Modernist culture in Britain took shape during a period of Russomania: British audiences were introduced to the music of Rimsky-Korsakov and Mussorgsky, they flocked to see Diaghilev’s Ballet Russes, and they encountered a whole new literature through translations of Turgenev, Tolstoy, Dostoevsky and Chekhov, among others. But what impact did the revolutions have on British literature? This workshop explores Russia’s revolutionary tradition and its 1917 revolutions through the work of Virginia Woolf, H. G. Wells, Somerset Maugham, George Orwell and other icons of British literature.
Workshop format: Two lectures will provide the context for workshop-style discussion. Discussion will focus on extracts from writers including Virginia Woolf, W. Somerset Maugham, Dorothy Richardson, H.G. Wells, John Cournos and George Orwell. Participants are encouraged to explore the reading listed below in advance, but knowledge of it will not be assumed.
Who is this workshop suitable for: This workshop is open to everyone with an interest and desire to learn more. No previous skills, knowledge or experience is required.
Recommended reading:
Virginia Woolf, ‘Modern Fiction’ (1925), ‘The Russian Point of View’ (1925), ‘An Unwritten Novel’ (1920)
H.G. Wells, Russia in the Shadows (1920)
Somerset Maugham, ‘Love and Russian Literature’ and ‘Mr. Harrington’s Washing’, from Ashenden (1928)
George Orwell, Animal Farm (1945)
Excerpts from texts by Dorothy Richardson and John Cournos may also be provided
Refreshments: Tea and biscuits will be provided at the start of the workshop. Participants should make their own arrangements for lunch.
Rebecca is a Fellow and University Lecturer in English at The Queen’s College, University of Oxford. She is the author of Ezra Pound and the Visual Culture of Modernism (Cambridge University Press, 2007), and Theorists of Modernist Poetry: Ezra Pound, T.S. Eliot and T.E. Hulme (Routledge Critical Thinkers, 2007). With Philip Ross Bullock, she edited Russia in Britain, 1880-1940 (Oxford University Press, 2013), and her new book, Russian Culture and the Creation of British Modernism, 1881-1922, is forthcoming from Oxford University Press in 2019.
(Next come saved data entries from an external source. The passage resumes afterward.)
First-principles data

1. Hf₂ZrCN₂(001) surface [Immm, no. 71], t_film = 9.7 Å: r2SCAN+SOC surface energy 2.89 J/m²
2. arsenic triselenide [P3̄m1, no. 164], two-dimensional crystal, 1L: LDA ionization energy 5.46 eV
3. V₃S₅ [P1̄, no. 2]: GGA-PBEsol density of states within about 0.4 eV of the Fermi level 0.585 states/eV per atom, spin polarisation near the Fermi level 9.03 %, largest spin moment on one atom 1.393 μB
4. VMo₆ [R3̄m, no. 166], neutral antisite vanadium on the Mo sublattice (next to 8 Mo), 28-atom supercell, Mo-rich conditions: r2SCAN-L (remark: doubtful: it includes the strain energy of another functional's geometry) formation energy 0.09 eV
5. Al2B3P4As [R3m], (11-20) surface, 3.5 Å film: r²SCAN mean distance to the nearest neighbour 2.007 Å, distance between the film's outermost nuclei 2.600 Å, shortest distance between two atoms 1.844 Å
6. Ni₂BiS [Pmma, no. 51]: LDA density of states within about 0.2 eV of the Fermi level 0.587 states/eV per atom
7. MgLa2Zn3In4 [C222], Ge substituting for In (site 2 of 3), 1 in 12: r²SCAN lattice constant a 6.347 Å, lattice constant b 6.363 Å, lattice constant c 11.59 Å, mean distance from the doped site to its 4 nearest neighbours 2.667 Å, change in volume per atom -0.912 %
8. Ti₃MoCo₂Si₃(010) surface [Amm2, no. 38], t_film = 5.4 Å: r2SCAN+rVV10 surface energy 2.85 J/m²
9. Pt5Sn [Cmmm], neutral Pt vacancy (site 1 of 3), 36-atom cell, Sn-rich: r²SCAN formation energy -0.34 eV
10. Hg2SrZnO4 [P2/m]: r2SCAN+D3(BJ) energy of mixing from HgZnO2 and HgSrO2 in the R-3m structure 77.42 meV/atom
11. PtNi₂Cu₅ [Pbam, no. 55], point defect Ag_Pt, 1/4 substitution: GGA-PBEsol substitution energy 0.83 eV
12. Ga₅Al₂As₄Sb₃ [P1, no. 1]: revPBE0 calculated widest gap near the Fermi level 0.854 eV, calculated gap between filled and empty levels 0.854 eV
13. TaMn₂Ge(110) surface [Fm3̄m, no. 225], t_film = 8.3 Å: GGA-PBEsol magnetic moment 0.50 μB per atom
14. Y₆Ga₆SeS₂ [C2/m, no. 12]: GGA-PBEsol volume 20.8 Å³ per atom
15. In₄N₃As(112̄0) surface [P3m1, no. 156], t_film = 5.5 Å: HISS calculated band gap 1.12 eV
16. Y₂Ni₄AlSi₃ [C222, no. 21], point defect Ge_Si (4-fold site), 1/9 substitution: r²SCAN substitution energy 0.31 eV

Matthew is a Senior Lecturer in Literature at the University of East Anglia. His book Red Britain: The Russian Revolution in Mid-century Culture will be published by Oxford University Press in 2019. He has co-edited (with Benjamin Kohlmann) A History of 1930s British Literature, which is forthcoming from Cambridge University Press in 2019. His first book was Fictions of the City: Class, Culture and Mass Housing in London and Paris.